By this time we were getting hungry. Anne had gotten her favorite sandwich ever in Pesaro back in 2018, a grilled veggie sandwich. We heard that the restaurant had closed, but we walked over to that area anyway. It turns out that the restaurant, Baghetta, and NOT closed. Anne was able to get another delicious sandwich. Paul got a caprese salad for his lunch.
After our lunch, we walked down to the seaside. We visited The Great Sphere. On the page for Orciano di Pesaro in this trip report, we mention that this sphere was done by the brother of the sculptor featured in Orciano. There is also a Ferris Wheel. The Italian language phrase for Ferris Wheel is 'ruota panoramica' which translates as scenic wheel.
It was a lovely, although windy, day. We enjoyed the sounds of the sea. You can also enjoy those sounds via the video below.
Further up the shore walk are the winds. What does that mean? It means that there is a compass created on the ground that names the winds; each direction has its own corresponding wind name.
You will be able to hear the wind some in this video that Paul took.
A look south and then north from the pier we were standing on to take the video.
We did more wandering around. We were hoping to find another museum, but most are only open on holidays and weekends at the end of October. We still enjoyed our walk. This street had the words to a hometown poet's poem up in lights. It is 'La Lumaghéna' by Carlo Pagnini. It seems to be written in the dialect, not in Italian.
We saw this on our way to have some cannoli and cioccolata calda, which we had at Caffe Arlecchino (next door to our lunch restaurant). When we arrived, Anne asked "Hai cioccolata calda?" (Do you have hot chocolate?) The man nodded, and replied "Hai cioccolata calda?" But wait, that is what Anne just asked! This was VERY confusing, since obviously we did not have hot chocolate. It is one of those examples where language is used differently. Instead of asking "Do you want hot chocolate" he asked what amounted to "Will you have hot chocolate?" Despite the confusion, it did not take us long to get our hot chocolate and cannoli.
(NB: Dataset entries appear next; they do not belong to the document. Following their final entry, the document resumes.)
Calculations on SrNiGe₂ [Cmcm, no. 63] with GGA-PBEsol yield a calculated E_gap of 0.00 eV.

With B1WC, we obtain for Sn₂ZnO₂Cl₂ [C2/m, no. 12] a calculated E_gap of 3.04 eV.

Calculations on Ba2Ca2Zn2AsPBi2 [Cm] (at 3 GPa) with HSE yield a calculated E_gap of 0.68 eV.

With HSE, we obtain for In₃BN₄ [Imm2, no. 44] a calculated E_gap of 0.94 eV.

With GAM, we obtain for MgNi2O5 [Cmcm] (no spin) a calculated E_gap of 0.00 eV.

With r²SCAN, we obtain for Zn₆S₄SeTe [P3m1, no. 156] a calculated E_gap of 0.74 eV.

Calculations on Hf2NbVO8F2 [Cm] (at 2 GPa) with r²SCAN yield a calculated E_gap of 3.44 eV.

Calculations on ordered Ga₀.₂Al₀.₈N [I4/m, no. 87] with DD-r2SCANH yield a calculated E_gap of 5.51 eV.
When Ge1 Mo1 Si1 Ti1 [P3m1] (1 + 1 superlattice) is calculated with WC, the density of states within about 0.4 eV of the Fermi level is 0.597 states/eV per atom.

When a sheet of MoTe2 (two layers, turned 180°, Te over Mo) is calculated with rev-vdW-DF2, the electron affinity is 4.1 eV.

Y$_{2}$SiGeO$_{7}$ (Cm); PBEsol; mean electron effective mass 0.47 m_e
baddeleyite (zirconia), (100) plane strained biaxially by -0.8%; PBE; volume 11.9 Å³/atom; vs expt.: unstrained ZrO2 (P21/c): volume 11.73 Å³/atom (298 K, diffraction)
ordered Hf$_{0.6}$Ti$_{0.4}$N (R$\bar{3}$m), (0001) plane strained biaxially by -0.75%; PBE; calculated band gap 0.00 eV
bismoclite (bismuth oxychloride), ε_[001] = +2%, uniaxial; GW (G0W0 from PBE); calculated smallest direct gap 3.925 eV; vs expt.: unstrained BiOCl (P4/nmm): smallest direct gap 3.5 eV (298 K, optical absorption)
Sb (Pm-3m); PBE; volume 30.0 Å³/atom; vs expt.: volume 31.55 Å³/atom (diffraction)
ε-iron monosilicide; HSE06 (remark: doubtful: the step to a band edge, which was taken from another method's bands, may not hold here); calculated smallest direct gap 1.452 eV; vs expt.: smallest direct gap 0.07 eV (cubic FeSi (B20), single crystal, 7 K, spectroscopic ellipsometry)
lead zirconate (PbZrO$_{3}$) (P4mm); HSE06@PBE; calculated band gap 3.15 eV
WMoS4, sheet; HSE06; ionization energy 6.22 eV
ordered Sn$_{0.75}$Ge$_{0.25}$O$_{2}$ (Cmmm), ε_[010] = -1%, uniaxial; PET-OMAD-S (machine-learned potential); energy relative to the unstrained cell 1.291 meV/atom; uniaxial stress, positive in tension -3.644 GPa
SrClI (F$\bar{4}$3m); PBEsol; calculated smallest direct gap 4.091 eV
HfPbBa$_{2}$O$_{6}$ (P4/mmm); PBEsol; volume 14.9 Å³/atom
ordered In$_{0.5}$Ga$_{0.5}$N (P3m1), (0001) plane strained biaxially by +1.5%; HSE06@PBE; calculated band gap 1.45 eV; vs expt.: In0.5Ga0.5N (alloy, wurtzite, P63mc): band gap 1.75 eV (film, 295 K, optical absorption)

We needed to walk a bit more after eating those treats, so we wandered into one of the city buildings. On a large staircase, there were two costumes from an opera production 'Elisabetta regina d'Inghilterra' (an opera by Rossini, of course).
Before we left, our wanderings brought us to Rocca Costanza, an old fort built in the late 1400s. The large indented space originally was actually a moat; seawater was channeled to it. As with many of these buildings, it is now used for events and festivals.